## Question 12:

### Part 12(a):

| Answer/Working | Marks | Guidance |
|---|---|---|
| $y^2 = (x(\sin x + \cos x))^2 = x^2(\sin^2 x + \cos^2 x + 2\sin x\cos x)$ | M1 | Squaring $y$ AND attempting to expand bracket.

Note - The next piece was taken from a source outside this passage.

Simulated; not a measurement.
{"material": "Pnma LaYO₃(100) on P-6m2 WN(10-10)", "what": "A dielectric film's permittivity, and the inverse capacitance of its ideal interface, calculated in r²SCAN+rVV10", "check_against_measurements": "The interface capacitance from this method failed its check against measurements, so it is only an ideal, abrupt interface's and shouldn't be taken for a real device's. On six measured capacitors it did worse than guessing, being about 60 m²/F too low for two of amorphous Al₂O₃, for which sapphire stood in, and from 7 too low to 9 too high for the others. The permittivities were far better than guessing, but also missed the bars that were set beforehand: the static one through a few crystals with soft modes, and the electronic one narrowly.", "cell": {"method": "Both lattices are from r²SCAN+rVV10 in VASP, and the electrode is strained to fit the film. This is the pair's smallest fit, whose faces needn't be those that would grow. The learned potential PET-MAD, with D3's dispersion, relaxed 32 placings and chose the endings and how the two lie. r²SCAN+rVV10 in our DFT code then relaxed the stack to 0.01 eV/Å, within any symmetry that it nearly had, and with the electrode's last 3 Å held where that potential left it. The DFT runs have no spin. It wasn't searched for unstable modes, and nothing tests whether the two would react.", "film": {"bulk_lattice_lengths_A": [6.075, 8.487, 5.868], "atoms": 80, "thickness_between_outer_atoms_A": 23.0, "plane_at_the_interface_before_relaxing": "2 O"}, "electrode": {"bulk_lattice_lengths_A": [2.845, 2.845, 2.888], "atoms": 48, "thickness_between_outer_atoms_A": 8.0, "plane_at_the_interface_before_relaxing": "6 N", "strain_in_the_plane": "+1.6% and −0.6%"}, "shortest_distance_across": "1.94 Å, from the electrode's W to the film's O"}, "definitions": "The permittivity is along the film's normal. For a film of thickness t, 1/C per area is t/(ε ε₀) plus this one interface's inverse capacitance, and a capacitor's other interface adds its own. t counts from where the film would begin if all its atoms had the density of its middle, and each Å by which that plane is moved into the film adds 11.29/ε m²/F. A negative value only means that the film acts thinner than t. The added oxide thickness is the same quantity in Å of SiO₂. The electrode's imperfect screening is included. A small part of that, the Fermi level's rise within its bands, was worked out from its levels outside the program. Here t counts from 0.91 Å above the electrode's highest atom. Our DFT code's own output counts t from the input's dielectric_boundary, midway between the two sides, and lacks that small part, so it prints another value.", "with_relaxed_ions": {"method": "r²SCAN+rVV10, on 5×3 k-points with 0.15 eV of Gaussian smearing. A charged sheet over the film draws in 3×10¹² electrons per cm², and the values come from a straight line through the potential's change in the film. The ions relax in its field, at 0 K, with the film free along its normal and in shear but clamped in its plane. Constant forces cancel those that the first relaxation left.", "program": "Our DFT code (PAW, 500 eV)", "known_error": "The permittivity was a median of 4% from measurements at room temperature, on 39 crystals, but four of the five measured above 30 came out 18 to 110% too high. The inverse capacitance failed its check, and in trials on about 40 stacks a thicker film, a tighter relaxation or an electrode's finer k-mesh moved it by up to 0.8 m²/F, but for one that then fell into another structure.", "warnings": ["Some of these results are doubtful; see the notes after them."], "why_null": "The film is too thin or uneven for one permittivity, which varies by 13% in its middle.", "errors_from_the_lines_bend_and_any_leak_alone": {"permittivity": 4.0, "inverse_capacitance_m2_per_F": 0.7}, "static_permittivity": null, "inverse_interface_capacitance_m2_per_F": 0.4, "added_oxide_thickness_A": 0.1, "notes_on_the_results": {"warnings": ["The gate stack's results may be inaccurate because the permittivity varies by 13.5% near the middle of the film. Use a thicker film of one material."]}}, "with_frozen_ions": {"method": "r²SCAN+rVV10, on 5×3 k-points with 0.15 eV of Gaussian smearing. A charged sheet over the film draws in 3×10¹² electrons per cm², and the values come from a straight line through the potential's change in the film. The ions are frozen.", "program": "Our DFT code (PAW, 500 eV)", "known_error": "The permittivity was 5% too high on average, against 36 measured crystals. This inverse capacitance wasn't compared with measurements. A k-mesh twice as fine moved it by up to 0.3 m²/F on ten electrodes. VASP repeated it within 0.5 on five of the six stacks that had a value in both codes.", "errors_from_the_lines_bend_and_any_leak_alone": {"permittivity": 0.02, "inverse_capacitance_m2_per_F": 0.1}, "electronic_permittivity": 4.32, "inverse_interface_capacitance_m2_per_F": 1.5, "added_oxide_thickness_A": 0.5}, "bulk_crystal": {"method": "The dielectric response of the film's bulk crystal in r²SCAN+rVV10, along the film's normal, at 0 K and in a fixed cell", "program": "our DFT code", "known_error": "Against measurements, the electronic value was 5% too high on average (41 crystals). The static one was a median of 5% off (43), but up to 60% too high where a mode is soft, and over three times too high in rutile.", "warnings": ["Some of these results are doubtful; see the notes after them."], "pressure_at_this_lattice_GPa": 0.1, "static_permittivity": 27.6, "electronic_permittivity": 4.32, "notes_on_the_results": {"warnings": ["The static dielectric tensor may be off by 0.3% because a polar mode is soft. Rerun with .accuracy('high') and without any SCF tolerance, then compare the two tensors."]}}, "structure": {"about": "As relaxed above. The first 80 atoms are the film's.", "cell_in_the_plane_A": [[5.868, 0.0], [0.0, 8.487]], "symbols": "O O O La Y Y La O O O O O O La Y Y La O O O O O O La Y Y La O O O O O O La Y Y La O O O O O O La Y Y La O O O O O O La Y Y La O O O O O O La Y Y La O O O O O O La Y Y La O O O W N W N W N W N W N W N W N W N W N W N W N W N W N W N W N W N W N W N W N W N W N W N W N W N", "positions_A": "5.08 4.09 38.46; 5.08 0.14 38.46; 2.26 2.11 38.04; 5.78 6.36 37.79; 3.07 0.09 37.63; 3.07 4.13 37.63; 0.03 2.11 37.51; 3.51 6.36 37.46; 1.25 4.85 36.45; 1.25 7.86 36.45; 3.98 3.70 35.75; 3.98 0.53 35.75; 0.74 2.11 35.06; 2.77 6.36 34.98; 0.00 0.01 34.67; 0.00 4.22 34.67; 3.00 2.11 34.30; 5.12 6.36 34.45; 1.75 4.83 33.42; 1.75 7.88 33.42; 4.73 3.65 32.79; 4.73 0.57 32.79; 2.16 2.11 31.97; 0.10 6.36 31.95; 2.92 -0.02 31.60; 2.92 4.24 31.60; 5.75 2.11 31.30; 3.70 6.36 31.27; 1.12 4.84 30.42; 1.12 7.87 30.42; 4.05 3.64 29.75; 4.05 0.58 29.75; 0.75 2.11 28.93; 2.82 6.36 28.88; -0.01 -0.01 28.57; -0.01 4.24 28.57; 3.02 2.11 28.26; 5.09 6.36 28.20; 1.80 4.82 27.39; 1.80 7.89 27.39; 4.72 3.65 26.72; 4.72 0.58 26.72; 2.16 2.11 25.87; 0.08 6.36 25.84; 2.92 -0.01 25.53; 2.92 4.24 25.53; 5.75 2.11 25.22; 3.68 6.36 25.15; 1.10 4.81 24.37; 1.10 7.90 24.37; 4.06 3.65 23.68; 4.06 0.58 23.68; 0.73 2.11 22.84; 2.86 6.36 22.79; -0.01 -0.03 22.48; -0.01 4.25 22.48; 2.97 2.11 22.26; 5.13 6.36 22.05; 1.89 4.70 21.42; 1.89 8.01 21.42; 4.78 3.68 20.59; 4.78 0.54 20.59; 2.19 2.11 19.77; -0.04 6.36 19.54; 2.90 0.02 19.54; 2.90 4.21 19.54; 5.77 2.11 19.15; 3.52 6.36 19.27; 1.11 4.68 18.28; 1.11 8.03 18.28; 4.01 3.71 17.57; 4.01 0.51 17.57; 0.57 2.11 16.80; 2.92 6.36 16.90; 5.84 8.41 16.40; 5.84 4.30 16.40; 2.83 2.11 16.35; 5.18 6.36 16.86; 1.93 4.79 15.46; 1.93 7.92 15.46; 1.88 3.53 6.00; 3.35 4.94 6.70; 1.89 2.11 8.34; 3.36 3.53 9.22; 1.89 3.49 10.92; 3.23 4.94 11.70; 1.89 2.11 13.21; 3.46 3.43 14.00; 4.81 3.53 6.00; 0.42 4.94 6.70; 4.82 2.11 8.34; 0.41 3.53 9.22; 4.82 3.59 10.83; 0.52 4.95 11.68; 4.83 2.11 13.23; 0.32 3.49 13.99; 1.88 6.36 6.00; 3.35 7.77 6.70; 1.89 4.94 8.34; 3.33 6.36 9.24; 1.89 6.36 10.88; 3.23 7.77 11.70; 1.89 4.95 13.52; 3.49 6.36 14.00; 4.81 6.36 6.00; 0.42 7.77 6.70; 4.82 4.94 8.34; 0.45 6.36 9.24; 4.82 6.36 10.94; 0.52 7.76 11.68; 4.82 4.94 13.21; 0.30 6.36 13.97; 1.88 0.70 6.00; 3.35 2.11 6.70; 1.89 7.77 8.34; 3.36 0.69 9.22; 1.89 0.73 10.92; 3.45 2.11 11.58; 1.89 7.76 13.52; 3.46 0.79 14.00; 4.81 0.70 6.00; 0.42 2.11 6.70; 4.82 7.77 8.34; 0.41 0.69 9.22; 4.82 0.63 10.83; 0.31 2.11 11.58; 4.82 7.77 13.21; 0.32 0.74 13.99"}, "run_times": ["structure search with the learned potential PET-MAD and D3 (128 atoms): 243 s on 16 vCPUs (AMD EPYC).", "r²SCAN+rVV10 relaxation of the stack in our DFT code (128 atoms): 410 s on 16 vCPUs (AMD EPYC).", "r²SCAN+rVV10 gating of the stack with frozen ions in our DFT code (128 atoms): 642 s on 16 vCPUs (AMD EPYC).", "r²SCAN+rVV10 gating of the stack with relaxed ions in our DFT code (128 atoms): 1,575 s on 32 vCPUs (AMD EPYC).", "r²SCAN+rVV10 dielectric response of the bulk crystal in our DFT code (20 atoms): 136 s on 16 vCPUs (AMD EPYC)."]}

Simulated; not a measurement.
{"formula": "YFe2Si2", "space_group": "I4/mmm", "property": "surface energy and work function", "of": {"face": "(1 0 3)", "termination": "Fe, with Si at 0.24 Å beneath it as cut"}, "method": {"name": "r²SCAN on a slab", "program": "dft", "known_error": "In our r²SCAN tests on four faces of Fe and Ni, work functions were 0.25 to 1.0 eV too low, and Fe's mean surface energy matched measurement; other magnets' are untested."}, "notes": ["The slab was started in the crystal's magnetic order, and no other was tried at the face.", "The surface stress is rough: in our test on one face of a metal, it went from 0.8 to 1.9 N/m with the mesh and the thickness.", "The moments are sizes, for each element's outermost atoms, however deep those lie. Each is within a sphere whose radius is about 0.4 of its atom's shortest bond, so a change in that bond at the face changes the value by that alone.", "The slab is bare and stoichiometric. A learned potential (PET-OMat) chose its cut and starting positions, from which r²SCAN relaxed it. A reconstruction may have been missed, and no other thickness was tried.", "The remaining notes are on the crystal's structure and ground state.", "r²SCAN can give a metal moments that are too large, or that the real one lacks, and can choose the wrong order."], "caution": "The crystal's structure or ground state is in some doubt; see the notes after the results.", "structure": {"cell": {"a": 3.863, "c": 10.454}, "sites": [["Y", "2a", 0, 0, 0], ["Fe", "4d", 0, 0.5, 0.25], ["Si", "4e", 0, 0, 0.3857]], "relaxed_in": "r²SCAN", "starting_structure": "a calculated one from the Materials Project", "slab": {"atoms": 25, "thickness_A": 12.9, "surface_cell": {"a": 3.86, "b": 8.04, "gamma": 103.9}}}, "values": {"surface_energy_J_per_m2": 1.62, "work_function_eV": 3.9, "tensile_surface_stress_averaged_over_directions_N_per_m": 0.6, "outer_atoms_move_out_from_slab_middle_A": {"Fe": -0.37}, "moment_within_spheres_of_topmost_atoms_μB": {"Fe": 2.55}, "their_moment_within_spheres_in_the_crystal_μB": {"Fe": 2.6}}, "ground_state": {"method": "r²SCAN", "program": "dft", "energy_above_hull_meV_per_atom": 0, "magnetic_order": "ferromagnetic"}, "notes_on_the_results": {"notes": ["The cut breaks 19.9 Y–Fe (3.25 Å), 13.3 Y–Si (2.98 Å), 6.6 Fe–Fe (2.73 Å), 6.6 Fe–Si (2.40 Å) and 3.3 Si–Si (2.39 Å) bonds per nm², for the two new faces together.", "The remaining notes are on the crystal's structure and ground state.", "Learned potentials relaxed some other structures of this formula and put them higher, and DFT didn't calculate them, so one may still be lower."]}, "run_times": {"this_property": ["The learned potential PET-OMat, first guess at the structure, which DFT may not use (5 atoms): 10 s on 4 vCPUs (AMD EPYC).", "The learned potential PET-OMat, screening and relaxations of candidate slabs, 3 runs (at most 96 atoms): from 31 s (1 face) to 1.9 min (12 faces) on 16 vCPUs, summing to 3.1 min.", "r²SCAN relaxation in a fixed cell, 5 runs (spin-polarised, cell with vacuum): from 29 s (15 atoms, 100 k-points, 5 steps) to 2.3 min (30 atoms, 40 k-points, 6 steps) on 16 vCPUs (AMD EPYC), summing to 6.6 min.", "r²SCAN single point, 8 runs (spin-polarised): from 30 s (15 atoms, 196 k-points, cell with vacuum) to 1.7 min (25 atoms, 98 k-points, cell with vacuum) on 16 vCPUs (AMD EPYC), summing to 7.8 min.", "r²SCAN single point, 2 runs (5 atoms, 2,548 k-points, spin-polarised): 70 s to 2.1 min each on 4 vCPUs (AMD EPYC).", "Together these used 4.9 vCPU-hours.", "These runs were for 5 cuts of its faces together."]}}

Minimum: $y^2=x^2(\sin^2 x+\cos^2 x+\ldots)$ |
| $= x^2(1+\sin 2x)$ | A1 | Using $\sin^2 x+\cos^2 x=1$ and $2\sin x\cos x = \sin 2x$ |
| $V = \int_0^{\pi/4}\pi y^2\,dx = \int_0^{\pi/4}\pi x^2(1+\sin 2x)\,dx$ | A1* | Must be stated or implied that $V=\int_0^{\pi/4}\pi y^2\,dx$. Correct proof with limits |

### Part 12(b):

| Answer/Working | Marks | Guidance |
|---|---|---|
| $\int_0^{\pi/4}\pi x^2\,dx = \left[\pi\frac{x^3}{3}\right]_0^{\pi/4} = \frac{\pi(\pi/4)^3}{3}$ | M1A1 | M1: splits integral and integrates $x^2$ or $\pi x^2$ to $Ax^3$. A1: correct value $\frac{(\pi/4)^3}{3}$ |
| $\int x^2\sin 2x\,dx = \pm Bx^2\cos 2x \pm C\int x\cos 2x\,dx$ | M1 | Integration by parts on $\int \pi x^2\sin 2x\,dx$ the correct way around |
| $= -x^2\frac{\cos 2x}{2} + \int x\cos 2x\,dx$ | A1 | Correct first application |
| $= \pm Bx^2\cos 2x \pm Cx\sin 2x \pm \int D\sin 2x\,dx$ | dM1 | Second application of integration by parts, correct way. Dependent on previous M1 |
| $= -x^2\frac{\cos 2x}{2} + x\frac{\sin 2x}{2} + \frac{\cos 2x}{4}$ | A1 | Fully correct integral of $\int x^2\sin 2x\,dx$ |
| $\int_0^{\pi/4} x^2\sin 2x\,dx = \left(\frac{\pi}{8}-\frac{1}{4}\right)$ | ddM1 | Substitutes both limits and subtracts. Both M1s for by parts must have been scored |
| $V = \left(\frac{\pi^4}{192}\right) + \left(\frac{\pi^2}{8}-\frac{\pi}{4}\right)$ | A1, A1 | A1: either $\frac{\pi^4}{192}$ or $\frac{\pi^2}{8}-\frac{\pi}{4}$. A1: fully correct. Accept $V=\pi\left(\frac{\pi^3}{192}+\frac{\pi}{8}-\frac{1}{4}\right)$ |